Like mother
For one reason or another, the last thing many women want is to end up like their mothers. A curious pronouncement. For what could be more admirable than devoting a sizable portion of one's life to the comfort, care, and feeding of those closest to you?
Like many other women confronted by the realities of domestic life, a friend of ours vowed long ago never, ever to be caught wearing an apron or a cotton housedress. Neither was she going to waste time putting drawers in order, labeling Mason jars, and thinning out the daisies in the backyard. And for years the only labels she applied were the ones on her file folders. The only weeding out she did was of magazine back issues. She was proud of the fact that she had gotten past 40 without ever having used a toothbrush to get at hard-to-clean places.
Recently, she tells us, her own mother - now in her 70s - surprised her with the news that she had once sworn never to end up as her mother had: standing over a wood-burning stove, stirring a pot with one hand, and balancing the latest baby on her hip with the other.
What it seems our friend's mother had in mind over 50 years ago was to become a Spanish dancer. (Ballroom dancing a la Irene and Vernon Castle hadn't been enough for her. She had wanted to specialize.)
But being a Spanish dancer was not the sort of thing responsible daughters ended up doing during the depression years. Our friend's mother left high school and went to work filling boxes in a Chicago candy factory. And, as it later turned out, she just happened to go to that particular dance on that Saturday night, and met that guy. A few months later she was married and standing over her own stove - a white-enameled giant. She had come up in the world.
Our friend reports that for most of her own marriage she has managed to avoid some of the more common pitfalls of domestic life, e.g., kiddie car pools and baby-sitting the neighbor's children. Until something happened not too long ago. She had walked into a room, saw a wrinkled throw rug in front of her, and straightened it with a whack of her heel. She stopped dead in her tracks. Her mother used to do that. Endlessly. She couldn't walk into a room - anybody's room - without straightening a wrinkled throw rug. Was this the first sign of that dreaded affliction known as Fussy-ness? If so, what would be next? Plumping up sofa pillows? Smoothing wrinkled bedspreads? Straightening draperies that had been ruffled by a breeze?
She found out soon enough.
First came the business with the neighbor's curtains across the street. One panel in a garage window hung normally. The other alongside it had caught on some object and was curled into a loose ball. She tried, unsuccessfully, to avoid the bothersome sight for months, deplored it in the daylight hours, and gratefully welcomed the night when darkness blotted out the unsymmetrical display. Relief came during spring cleanup when the curtains were washed and rehung - evenly this time.
The people with the slightly askew curtains also had uneven bushes lining their front lawn.
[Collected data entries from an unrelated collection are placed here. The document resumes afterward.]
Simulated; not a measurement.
{"formula": "Cs3SnSb3", "space_group": "Cm", "property": "Mössbauer parameters", "of": {"nucleus": "119Sn"}, "method": {"name": "r²SCAN+rVV10", "program": "dft", "known_error": "In our tests its isomer shifts missed 27 measured ones by 0.12 mm/s on average, and its splittings were typically a quarter off, and too large for tin(II)."}, "notes": ["The parameters are for atoms at rest. Velocities are for the γ ray of 23.87 keV. The splitting has the sign of eQVzz, for the excited level's tabulated quadrupole moment Q of −132 mb (Stone, IAEA, INDC(NDS)-0833, 2021).", "The isomer shift is against CaSnO₃ or SnO₂, from the density at the nucleus by a straight line that is fitted to the measured shifts of 27 sites. How well it ranks similar crystals hasn't been tested.", "Spin–orbit coupling is left out, which can move the gradients at and beside Sn and Sb. In our tests it moved some heavy elements' by next to nothing, and Bi's in Bi₂Se₃ by over half."], "caution": "The crystal's structure or ground state is in some doubt; see the notes after the results.", "values": {"sites": {"Sn": {"isomer_shift_mm_per_s": 2.39, "quadrupole_splitting_mm_per_s": 1.3, "Vzz_1e21_V_per_m2": -15.3, "asymmetry": 0.4, "Vzz_axis": "at 56° to its shortest bond (to Sb)"}}}, "structure": {"cell": {"a": 18.917, "b": 4.376, "c": 7.5, "beta": 97.83}, "sites": [["Cs", "2a", 0, 0, 0], ["Cs", "2a", 0.2918, 0, 0.7432], ["Cs", "2a", 0.5882, 0, 0.5005], ["Sn", "2a", 0.2101, 0, 0.2488], ["Sb", "2a", 0.3655, 0, 0.2462], ["Sb", "2a", 0.6714, 0, 0.0049], ["Sb", "2a", 0.9175, 0, 0.4784]], "relaxed_in": "r²SCAN+rVV10", "starting_structure": "a calculated one, made by putting other elements into a structure from the Materials Project or the Crystallography Open Database and relaxing it with the learned potential PET-OMat"}, "ground_state": {"method": "r²SCAN+rVV10", "program": "dft", "energy_above_hull_meV_per_atom": 28, "magnetic_order": "none"}, "notes_on_the_results": {"notes": ["By Löwdin's projections, Sn's valence shell holds 1.54 s and 2.48 p electrons, of which the p orbital along the axis of Vzz holds 0.98 electrons, and the two across it 0.75 each on average. These counts move charge from anions to cations, so they compare only between sites with like neighbours, and to about 0.03 electron. In our tests such counts followed large changes of a gradient, but not always those of about 10%. In a few test crystals an s electron was worth about +3.6 mm/s of shift, and a p electron −0.4.", "The remaining notes are on the crystal's structure and ground state.", "The ground state's bands, in r²SCAN+rVV10, touch or overlap only slightly, and that functional can close a real gap."]}, "run_times": {"this_property": ["r²SCAN+rVV10 single point with electric field gradients (7 atoms, 135 k-points): 35 s on 4 vCPUs (Intel Xeon).", "r²SCAN+rVV10 single point (7 atoms, 135 k-points): 59 s on 4 vCPUs (Intel Xeon).", "Together these used 6.3 vCPU-minutes."]}}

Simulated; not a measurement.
{"formula": "Au5In4Ga", "space_group": "P1", "property": "Bader charges", "method": {"name": "r²SCAN, with Bader's analysis of the density", "program": "our DFT code", "known_error": "In our tests on over 100 crystals, our DFT code's and VASP's mean charges of an element differed by 0.01 e in the median, and by about 0.3 e at most, in perchlorates, where our DFT code's match a calculation with all the electrons."}, "notes": ["Sites are numbered by element in the order of the structure's list, and are given only where an element's atoms differ by 0.05 e or more.", "A Bader charge is not an oxidation state: in a salt it's usually smaller, and in an alloy it also counts how the atoms share the space.", "Our own script averages the atoms' charges, and gives any maximum of the density on a bond between two like atoms of a non-metal or metalloid to those atoms.", "Electrons between the atoms, as in an electride, count as an atom's unless the density has a maximum there.", "The values leave out spin–orbit coupling."], "structure": {"cell": {"a": 5.457, "b": 6.419, "c": 6.515, "alpha": 89.04, "beta": 102.21, "gamma": 110.7}, "sites": [["Au", "1a", 0, 0, 0], ["Au", "1a", 0.132, 0.8501, 0.623], ["Au", "1a", 0.5294, 0.6726, 0.1716], ["Au", "1a", 0.6773, 0.527, 0.8107], ["Au", "1a", 0.875, 0.1626, 0.3829], ["In", "1a", 0.0256, 0.6061, 0.2384], ["In", "1a", 0.1184, 0.4081, 0.7836], ["In", "1a", 0.4249, 0.2709, 0.4122], ["In", "1a", 0.5301, 0.0968, 0.9722], ["Ga", "1a", 0.5813, 0.824, 0.561]], "relaxed_in": "r²SCAN", "starting_structure": "a calculated one from the Alexandria database"}, "values": {"mean_charges_e": {"Au": -0.7, "In": 0.73, "Ga": 0.59}, "charges_of_unlike_sites_e": {"Au1": -0.6, "Au2": -0.64, "Au3": -0.69, "Au4": -0.79, "Au5": -0.79}, "mean_basin_volumes_Å3": {"Au": 23.5, "In": 19.0, "Ga": 14.9}}, "ground_state": {"method": "r²SCAN", "program": "our DFT code", "energy_above_hull_meV_per_atom": 55, "magnetic_order": "none"}, "run_times": {"this_property": ["Our DFT code, r²SCAN single point with Bader charges (10 atoms, 480 k-points): 42 s on 16 vCPUs (AMD EPYC)."]}}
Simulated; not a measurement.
{"formula": "CaAuF4", "space_group": "I4/mcm", "property": "band gap and magnetic moments under pressure", "method": {"name": "r²SCAN, from cells of slightly less and more volume with the shape and atoms relaxed, at 0 K", "program": "dft", "known_error": "In our tests of r²SCAN on nine mostly stiff crystals without moments, the gap's dE/d ln V was on average 1.0 eV from the measured one and its dE/dP 7 meV per GPa, though a soft crystal's error per GPa can be many times that, and those tests say nothing of a magnet's slopes."}, "notes": ["The slopes leave out spin–orbit coupling, which can change them.", "The remaining notes are on the crystal's structure and ground state.", "With spin–orbit coupling a gap in r²SCAN is usually too narrow, so it needn't be nearer the real one than the gap without.", "r²SCAN can choose the wrong magnetic order, or give one to a crystal that really has none."], "caution": "Some of these results are doubtful; see the notes after them.", "values": {"gap_slope_with_pressure_meV_per_GPa": 2.5, "gap_slope_with_log_volume_eV": -0.2, "least_direct_gap_slope_with_log_volume_eV": -0.26, "log_moment_slope_with_log_volume": 0.06, "hydrostatic_bulk_modulus_GPa": 80.8}, "structure": {"cell": {"a": 5.525, "c": 11.099}, "sites": [["Ca", "4a", 0, 0, 0.25], ["Au", "4d", 0, 0.5, 0], ["F", "16l", 0.1859, 0.6859, 0.1388]], "relaxed_in": "r²SCAN", "starting_structure": "a calculated one from the Alexandria database"}, "ground_state": {"method": "r²SCAN", "program": "dft", "energy_above_hull_meV_per_atom": 63, "band_gap_eV": 1.51, "band_gap_with_spin_orbit_eV": 1.4, "magnetic_order": "antiferromagnetic"}, "notes_on_the_results": {"notes": ["With 2% less and more volume (steps of 0.02 in ln V), and the shape and atoms relaxed, in the same magnetic order, the pressure changes by +1.70 and −1.54 GPa, which is a bulk modulus of 80.8 GPa. Each 1% of volume changes a by 0.42% and c by 0.16%.", "The r²SCAN gap changes by +4 meV when squeezed and by −4 meV when stretched, so dE/d ln V is −0.20 eV and dE/dP is 2.5 meV per GPa.", "The least direct gap changes by +5 meV when squeezed and by −5 meV when stretched, so its dE/d ln V is −0.26 eV and its dE/dP is 3.2 meV per GPa.", "The integral of the spin density's size, which is 0.19 μB per atom, changes by −0.13% when squeezed and by +0.13% when stretched, so d ln m/d ln V is 0.06.", "A slope of under 1 eV in the volume is within the method's error, so even its sign is unsure.", "The remaining notes are on the crystal's structure and ground state.", "Without a U, the gap in r²SCAN of a compound with moments on an open d shell can be several times too narrow."]}, "run_times": {"this_property": ["r²SCAN relaxation in a fixed cell, 5 runs (24 atoms, 128 k-points, spin-polarised): from 16 s (2 steps) to 27 s (4 steps) on 16 vCPUs (AMD EPYC), summing to 97 s.", "r²SCAN single point with band energies, 3 runs (24 atoms, 128 k-points, bands at 18 k-points, spin-polarised): 16 to 20 s each on 16 vCPUs (AMD EPYC), summing to 53 s.", "Together these used 40 vCPU-minutes."]}}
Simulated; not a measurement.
{"formula": "V5ZnAl4", "space_group": "P4/mmm", "property": "magnetic ground state among collinear orders", "method": {"name": "r²SCAN", "program": "dft", "known_error": "On metals of V to Ni other than oxides and halides in our tests, it told rightly whether a magnet has a net moment or is an antiferromagnet in 82 of 96, made strong magnets' net moments 14% too large on average, and gave moments to 13 of 22 that have no magnetic order. Its competing phases and elements may have used any of our builds. Put on one zero, their energies agreed within 0.13 meV per atom in nine of ten, but about one magnetic run in fifty ended in another state."}, "notes": ["The moments are spins alone, and a site's is that within a sphere whose radius is about 0.4 of its atom's shortest bond.", "A label such as V1 counts that element's sites, in the structure's order.", "Plain r²SCAN's moments in the antiferromagnetic metals that we tested were about right where the measured ones are large, but 1 to 2 μB too high where those are about 2 μB or less. Plain r²SCAN also gives moments, small or large, to many metals that have no magnetic order.", "r²SCAN's large moments on V made several metals' volumes over 5% too large in our tests."], "caution": "Some of these results are doubtful; see the notes after them.", "structure": {"cell": {"a": 2.665, "c": 20.217}, "sites": [["V", "1a", 0, 0, 0], ["V", "2g", 0, 0, 0.2031], ["V", "2g", 0, 0, 0.4002], ["Zn", "1d", 0.5, 0.5, 0.5], ["Al", "2h", 0.5, 0.5, 0.1012], ["Al", "2h", 0.5, 0.5, 0.3013]], "relaxed_in": "r²SCAN", "starting_structure": "a calculated one from the Alexandria database"}, "values": {"magnetic_order": "antiferromagnetic", "kind_of_order_is_decided_in_this_method": true, "net_moment_μB_per_formula_unit": 0.0, "site_moments_μB": {"V1": [1.26, -1.26], "V2": [1.26, -1.26], "V3": [1.66, -1.66]}, "list_of_orders": [{"order": "the ground state's order (spins opposed in all of the V1–V1 pairs at 2.63 Å, all of the V2–V3 pairs at 4.02 Å and all of the V3–V3 pairs at 4.02 Å)", "energy_meV_per_magnetic_atom": -56}, {"order": "spins opposed in all of the V1–V1 pairs at 2.63 Å, none of the V2–V3 pairs at 4.02 Å and all of the V3–V3 pairs at 4.02 Å", "energy_meV_per_magnetic_atom": -40}, {"order": "spins opposed in all of the V1–V1 pairs at 2.63 Å, all of the V2–V3 pairs at 4.02 Å and none of the V3–V3 pairs at 4.02 Å (0.9 to 1.3 μB on V)", "energy_meV_per_magnetic_atom": -37}, {"order": "no moments", "energy_meV_per_magnetic_atom": 0}]}, "ground_state": {"method": "r²SCAN", "program": "dft", "energy_above_hull_meV_per_atom": 9}, "notes_on_the_results": {"notes": ["By their coarse meshes of k-points, the list's energies can be several meV off.", "Spins are opposed in all of the V1–V1 pairs at 2.67 Å and in all of the V2–V2 pairs at 2.67 Å.", "This is the lowest state found from 30 collinear starts. The list's distances and energies, per V, are from rougher runs with fewer k-points, on the structure relaxed from parallel spins. With the two compared states relaxed and with the full k-points, this state lies 72 meV per V below the state without moments. The list leaves out further states, from −15.6 up."]}}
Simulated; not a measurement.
{"formula": "Nb4Co2In5", "space_group": "P2/m", "property": "magnetic ground state among collinear orders", "method": {"name": "r²SCAN", "program": "dft", "known_error": "On metals of V to Ni other than oxides and halides in our tests, it told rightly whether a magnet has a net moment or is an antiferromagnet in 82 of 96, made strong magnets' net moments 14% too large on average, and gave moments to 13 of 22 that have no magnetic order. Its competing phases and elements may have used any of our builds. Put on one zero, their energies agreed within 0.13 meV per atom in nine of ten, but about one magnetic run in fifty ended in another state."}, "notes": ["The moments are spins alone, and a site's is that within a sphere whose radius is about 0.4 of its atom's shortest bond.", "A label such as Nb1 counts that element's sites, in the structure's order.", "r²SCAN puts the magnetic metals Cr, Fe and Co too low in energy beside many of their compounds, so one that has been made can seem unstable, most of all where that element is among its competing phases.", "Plain r²SCAN's moments in the antiferromagnetic metals that we tested were about right where the measured ones are large, but 1 to 2 μB too high where those are about 2 μB or less. Plain r²SCAN also gives moments, small or large, to many metals that have no magnetic order."], "caution": "Some of these results are doubtful; see the notes after them.", "structure": {"cell": {"a": 7.535, "b": 3.021, "c": 9.043, "beta": 94.59}, "sites": [["Nb", "2m", 0.3055, 0, 0.5713], ["Nb", "2m", 0.2888, 0, 0.1645], ["Co", "2n", 0.4202, 0.5, 0.3709], ["In", "1b", 0, 0.5, 0], ["In", "2n", 0.0307, 0.5, 0.3383], ["In", "2n", 0.3608, 0.5, 0.8695]], "relaxed_in": "r²SCAN", "starting_structure": "a calculated one from the Alexandria database"}, "values": {"magnetic_order": "antiferromagnetic", "kind_of_order_is_decided_in_this_method": true, "net_moment_μB_per_formula_unit": 0.0, "site_moments_μB": {"Nb1": [0.11, -0.11], "Nb2": [0.06, -0.06], "Co": [1.2, -1.2]}, "list_of_orders": [{"order": "the ground state's order (spins opposed in none of the Co–Co pairs at 2.54 Å, none at 6.88 Å and all at 6.93 Å)", "energy_meV_per_magnetic_atom": -7.5}, {"order": "spins opposed in none of the Co–Co pairs at 2.54 Å, all at 6.88 Å and all at 6.93 Å", "energy_meV_per_magnetic_atom": -1.1}, {"order": "spins opposed in all of the Co–Co pairs at 2.54 Å, none at 6.88 Å and none at 6.93 Å", "energy_meV_per_magnetic_atom": -0.9}, {"order": "spins opposed in all of the Co–Co pairs at 2.54 Å, all at 6.88 Å and none at 6.93 Å", "energy_meV_per_magnetic_atom": -0.9}, {"order": "parallel spins", "energy_meV_per_magnetic_atom": 0}]}, "ground_state": {"method": "r²SCAN", "program": "dft", "energy_above_hull_meV_per_atom": 65}, "notes_on_the_results": {"notes": ["By their coarse meshes of k-points, the list's energies can be several meV off.", "Spins are parallel out to 6.55 Å, and opposed in half of the Co–Co pairs at 6.92 Å and in 2/3 at 7.54 Å. The spins form (1 0 −2) layers 1.4 to 2.6 Å apart, two up and two down.", "This is the lowest state found from 17 collinear starts. The list's distances and energies, per Co, are from rougher runs with fewer k-points, on the structure relaxed from parallel spins. With the two compared states relaxed and with the full k-points, this state lies 9.0 meV per Co below parallel spins. The list leaves out further states, from +1.0 up."]}}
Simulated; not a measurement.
{"formula": "ScRu2", "space_group": "P6_3/mmc", "property": "Mössbauer parameters", "of": {"nucleus": "99Ru"}, "method": {"name": "r²SCAN", "program": "dft", "known_error": "In our tests its isomer shifts missed 11 measured ones by 0.06 mm/s on average, of a range of 1.9."}, "notes": ["The parameters are for atoms at rest. Velocities are for the γ ray of 89.4 keV. The coupling is eQVzz, for the excited level's tabulated quadrupole moment Q of +231 mb (Stone, IAEA, INDC(NDS)-0833, 2021). A site's number counts its element's sites in the structure's order.", "The isomer shift is against Ru metal, from the density at the nucleus by a straight line that is fitted to the measured shifts of 11 sites. Four of those are complex ions, which we calculated in salts of our own choice. We haven't compared this nucleus's calculated couplings with measured ones."], "values": {"sites": {"Ru1": {"isomer_shift_mm_per_s": 0.06, "quadrupole_coupling_mm_per_s": -0.56, "Vzz_1e21_V_per_m2": -7.22, "asymmetry": 0, "Vzz_axis": "along c"}, "Ru2": {"isomer_shift_mm_per_s": 0.23, "quadrupole_coupling_mm_per_s": 0.12, "Vzz_1e21_V_per_m2": 1.55, "asymmetry": 0.08, "Vzz_axis": "at right angles to c"}}, "mean_isomer_shift_mm_per_s": 0.19}, "structure": {"cell": {"a": 5.096, "c": 8.607}, "sites": [["Sc", "4f", "1/3", "2/3", 0.0682], ["Ru", "2a", 0, 0, 0], ["Ru", "6h", 0.828, 0.656, 0.25]], "relaxed_in": "r²SCAN", "starting_structure": "a calculated one from the Materials Project"}, "ground_state": {"method": "r²SCAN", "program": "dft", "energy_above_hull_meV_per_atom": 0, "magnetic_order": "none"}, "notes_on_the_results": {"notes": ["At Ru2, a coarser mesh of k-points changes the quadrupole coupling by 0.03 mm/s.", "By Löwdin's projections, Ru1's d orbitals hold 7.36 electrons, and dxy + dx²−y² − (dxz + dyz)/2 − dz² is +0.16, with z along the axis of Vzz; Ru2's d orbitals hold 7.31 electrons, and dxy + dx²−y² − (dxz + dyz)/2 − dz² is +0.22, with z along the axis of Vzz. These counts move charge from anions to cations, so they compare only between sites with like neighbours, and to about 0.03 electron. A positive imbalance makes Vzz more positive, but uneven p orbitals, which aren't counted, often outweigh it."]}, "run_times": {"this_property": ["r²SCAN single point with electric field gradients (12 atoms, 1,352 k-points): 8 s on 16 vCPUs (AMD EPYC).", "r²SCAN single point with electric field gradients (12 atoms, 600 k-points): 16 s on 4 vCPUs (AMD EPYC).", "r²SCAN single point (12 atoms, 600 k-points): 23 s on 4 vCPUs (AMD EPYC).", "Together these used 4.7 vCPU-minutes."]}}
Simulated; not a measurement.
{"formula": "Ti3Mn2In", "space_group": "P4/mmm", "property": "surface energy and work function", "of": {"face": "(0 0 1)", "terminations": ["Ti, with Mn at 1.28 Å beneath it as cut", "In, with Ti at 2.01 Å beneath it as cut"]}, "method": {"name": "r²SCAN on a slab", "program": "dft", "known_error": "In our r²SCAN tests, work functions were 0.2 eV too low on average and up to 0.7 (37 faces of 16 crystals), and five elements' mean surface energies within 21% of measurement; compounds' are untested."}, "notes": ["The slab has no spin, so any moment that Mn would take up at the face is left out.", "The surface stress is rough: in our test on one face of a metal, it went from 0.8 to 1.9 N/m with the mesh and the thickness.", "The cut breaks 42.8 Ti–In (2.95 Å) and 10.7 Mn–In (3.29 Å) bonds per nm², for the two new faces together.", "The slab's two sides differ, so its energy and stress are their means, and any pair of numbers is in the order of the terminations.", "The slab is bare and stoichiometric. A learned potential (PET-OMat) chose its cut and starting positions, from which r²SCAN relaxed it, with its middle held. A reconstruction may have been missed, and no other thickness was tried."], "values": {"mean_surface_energy_J_per_m2": 1.5, "work_function_eV": [3.29, 3.74], "mean_tensile_surface_stress_averaged_over_directions_N_per_m": 2.8, "outer_atoms_move_out_from_slab_middle_A": [{"Ti": -0.01}, {"In": -0.03}]}, "structure": {"cell": {"a": 3.057, "c": 9.637}, "sites": [["Ti", "1a", 0, 0, 0], ["Ti", "2g", 0, 0, 0.2916], ["Mn", "2h", 0.5, 0.5, 0.1591], ["In", "1d", 0.5, 0.5, 0.5]], "relaxed_in": "r²SCAN", "starting_structure": "a calculated one from the Open Quantum Materials Database", "slab": {"atoms": 12, "thickness_A": 19.3, "surface_cell": {"a": 3.06, "b": 3.06, "gamma": 90.0}}}, "ground_state": {"method": "r²SCAN", "program": "dft", "energy_above_hull_meV_per_atom": 46, "magnetic_order": "none"}, "run_times": {"this_property": ["The learned potential PET-OMat, first guess at the structure, which DFT may not use (6 atoms): 11 s on 4 vCPUs (AMD EPYC).", "The learned potential PET-OMat, screening and relaxations of candidate slabs, 3 runs (at most 112 atoms): from 72 s (1 face) to 3.9 min (13 faces) on 16 vCPUs (AMD EPYC), summing to 6.4 min.", "r²SCAN relaxation in a fixed cell, 5 runs (cell with vacuum): from 13 s (12 atoms, 144 k-points, 4 steps) to 3.1 min (60 atoms, 24 k-points, 6 steps) on 16 vCPUs (AMD EPYC), summing to 9.1 min.", "r²SCAN single point, 4 runs: from 28 s (6 atoms, 2,268 k-points) to 87 s (6 atoms, 2,484 k-points) on 4 vCPUs (Intel Xeon), summing to 4.1 min.", "r²SCAN single point, 6 runs: from 18 s (12 atoms, 1,188 k-points) to 2.1 min (60 atoms, 54 k-points, cell with vacuum) on 16 vCPUs (AMD EPYC), summing to 7.0 min.", "Together these used 6.3 vCPU-hours.", "These runs were for 5 cuts of its faces together."]}}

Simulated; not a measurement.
{"formula": "Ag2SiF6", "space_group": "C2/m", "property": "lattice thermal conductivity", "of": {"temperature_K": 600}, "method": {"name": "the phonons' Boltzmann equation by relaxation times, with three-phonon and isotope scattering, and wave-like tunnelling between branches, on forces from r²SCAN", "program": "The DFT code and phono3py 4.13, with our own scripts for the force constants", "known_error": "In our tests near 300 K, some in PBEsol, crystals that were too anharmonic for this method or had imaginary modes came out at 0.3 to 4 times the measured value."}, "notes": ["The crystal is taken as perfectly ordered, and any mixing of its elements on one kind of site, as in a solid solution, would usually lower the conductivity, and greatly if their masses differ widely.", "An element's sites are numbered in the order in which the structure lists them.", "Wavevectors q are in the reciprocal axes of the conventional cell.", "The remaining notes are on the crystal's structure and ground state.", "r²SCAN puts Cu's and Ag's filled d levels too high, so such a compound's gap is typically 1 to 2 eV too narrow, and can close."], "caution": "Some of these results are doubtful; see the notes after them.", "values": {"conductivity_W_per_m_K": null}, "structure": {"cell": {"a": 9.437, "b": 5.348, "c": 5.894, "beta": 128.36}, "sites": [["Ag", "4i", 0.222, 0, 0.7162], ["Si", "2a", 0, 0, 0], ["F", "4i", 0.219, 0, 0.3042], ["F", "8j", 0.048, 0.2238, 0.8531]], "relaxed_in": "r²SCAN", "starting_structure": "a calculated one from the Alexandria database"}, "ground_state": {"method": "r²SCAN", "program": "dft", "energy_above_hull_meV_per_atom": 0, "magnetic_order": "none"}, "notes_on_the_results": {"notes": ["The conductivity isn't settled, since the fitted force constants give imaginary phonons, among them a long sound wave of 2i cm⁻¹ at q = (0, 1/11, 0) (in the Brillouin zone of C2/m), moving the atoms mostly along c, with 60% of its kinetic energy on Ag and 32% on F (21% on F2 and 11% on F1), which may be the fit's error or a real instability.", "With the imaginary modes simply left out, phono3py gives 0.58 W/(m K) at 600 K, as a mean over directions, with principal values from 0.51 to 0.65. That is by relaxation times and tunnelling, and without four-phonon scattering. It may be far off, and counts as no value. In our test in DFT, five real crystals with modes of up to 110i cm⁻¹ came out at 0.3 to 1.9 times their measured conductivities.", "A separate calculation of its harmonic spectrum, by frozen waves, found no imaginary mode at its own wavevectors.", "The remaining notes are on the crystal's structure and ground state.", "The crystal's relaxation began in space group P2_1/c with 18 atoms in the primitive cell, and ended within 0.03 Å of the higher symmetry of space group C2/m."]}, "run_times": {"this_property": ["Drawing of randomly displaced supercells: 1 s on 4 vCPUs (AMD EPYC).", "r²SCAN single point, 160 runs: from 7 s (27 atoms, 9 k-points) to 25 s (45 atoms, 9 k-points) on 4 vCPUs, summing to 41 min.", "r²SCAN single point, 2 runs (45 atoms, 12 k-points): 10 to 11 s each on 16 vCPUs (AMD EPYC).", "r²SCAN DFPT permittivity and Born charges with their ground state (9 atoms, 75 k-points, further k-points of its own for the field's response): 17 s on 16 vCPUs (AMD EPYC).", "phono3py, harmonic phonons, after a fit of force constants to given forces (9 atoms, 990 q-points): 52 s on 16 vCPUs (AMD EPYC).", "phono3py, phonon Boltzmann transport by relaxation times with three-phonon scattering, after a fit of force constants to given forces (9 atoms, 990 q-points): 3.3 min on 16 vCPUs (AMD EPYC).", "Together these used 4.0 vCPU-hours."]}}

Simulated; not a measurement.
{"formula": "Ti6MoAl3", "space_group": "P2_1/m", "property": "magnetic ground state among collinear orders", "method": {"name": "r²SCAN", "program": "dft", "known_error": "On metals with no moment on V to Ni or in an f shell in our tests, it told rightly whether a magnet has a net moment or is an antiferromagnet in 4 of 7, gave moments to 7 of 18 that have no magnetic order, and made weak magnets' moments several times too large. Its competing phases and elements may have used any of our builds. Put on one zero, their energies agreed within 0.13 meV per atom in nine of ten, but about one magnetic run in fifty ended in another state."}, "notes": ["The moments are spins alone, and a site's is that within a sphere whose radius is about 0.4 of its atom's shortest bond.", "A label such as Ti1 counts that element's sites, in the structure's order.", "r²SCAN can give a metal moments that are too large, or that the real one lacks, and can choose the wrong order."], "caution": "Some of these results are doubtful; see the notes after them.", "structure": {"cell": {"a": 7.682, "b": 4.597, "c": 9.806, "beta": 109}, "sites": [["Ti", "2e", 0.0424, 0.25, 0.4128], ["Ti", "2e", 0.2632, 0.25, 0.0108], ["Ti", "2e", 0.3487, 0.25, 0.3163], ["Ti", "2e", 0.4277, 0.25, 0.6162], ["Ti", "2e", 0.6418, 0.25, 0.2008], ["Ti", "2e", 0.8401, 0.25, 0.8171], ["Mo", "2e", 0.5482, 0.25, 0.8993], ["Al", "2e", 0.1396, 0.25, 0.718], ["Al", "2e", 0.7338, 0.25, 0.5198], ["Al", "2e", 0.9498, 0.25, 0.1128]], "relaxed_in": "r²SCAN", "starting_structure": "a calculated one from the Alexandria database"}, "values": {"magnetic_order": "antiferromagnetic", "kind_of_order_is_decided_in_this_method": true, "net_moment_μB_per_formula_unit": 0.0, "site_moments_μB": {"Ti1": [0.07, -0.07], "Ti2": [0.11, -0.11], "Ti3": [1.03, -1.03], "Ti4": [0.13, -0.13], "Ti5": [0.11, -0.11], "Ti6": [0.17, -0.17], "Mo": [0.08, -0.08]}, "list_of_orders": [{"order": "spins opposed in none of the Ti3–Ti3 pairs at 4.36 Å, all at 7.11 Å and all at 7.54 Å", "energy_meV_per_magnetic_atom": -5.1}, {"order": "spins opposed in none of the Ti3–Ti3 pairs at 4.36 Å, none at 7.11 Å and all at 7.54 Å", "energy_meV_per_magnetic_atom": -1.1}, {"order": "parallel spins", "energy_meV_per_magnetic_atom": 0}, {"order": "spins opposed in none of the Ti3–Ti3 pairs at 4.36 Å, all at 7.11 Å and none at 7.54 Å", "energy_meV_per_magnetic_atom": 0.2}, {"order": "the ground state's order (spins opposed in all of the Ti3–Ti3 pairs at 4.36 Å, none at 7.11 Å and none at 7.54 Å)", "energy_meV_per_magnetic_atom": 2.7}]}, "ground_state": {"method": "r²SCAN", "program": "dft", "energy_above_hull_meV_per_atom": 45}, "notes_on_the_results": {"notes": ["By their coarse meshes of k-points, the list's energies can be several meV off.", "Spins are opposed in all of the Ti3–Ti3 pairs at 4.27 Å and in none at 4.60 Å. The spins form (001) layers 3.4 to 5.9 Å apart, two up and two down.", "This is the lowest state found from 12 collinear starts. The list's distances and energies, per magnetic atom, are from rougher runs with fewer k-points, on the structure relaxed from parallel spins. With the two compared states relaxed and with the full k-points, this state lies 27 meV per magnetic atom below parallel spins. The order that is lowest in the list ends 21 meV per magnetic atom above this one. The list leaves out further states, from +4.3 up. The atoms that count as magnetic here are 1/6 of the Ti.", "This order ends lower than in the list, after a relaxation that strains the crystal by up to 1.5% and shifts atoms by up to 0.12 Å."]}}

A few lone spikes of the prickly hedge had pushed upward and left their less determined companions below.
Back across the street, our friend seriously considered taking some shears on more than one dark night to dispatch the offending branches. But she resisted the temptation and suffered in silence until the owners (altogether, a pleasant family) eased her distress some weeks later when they gave the bushes a trim.
In supermarkets our friend found herself restacking rolls of paper toweling and toilet tissue that had fallen from shelves. She would pick up canned goods and cracker boxes in crude attempts to restore order to demolished display pyramids.
In department stores she was drawn uncontrollably to clothing racks where pieces had fallen to the floor. Unthinkingly, she'd pick up the garments and place them back on their hangers.
Her daughter, now at a major crossroads in her own life, insists that this will not happen to her. She has made a thorough study of where the women in the family went wrong. She intends to use foresight and caution in mapping out the next decades of her life.
Knowing our friend as we do, she is most likely smiling at the familiar words and working hard to keep from breaking out into a full-fledged smirk.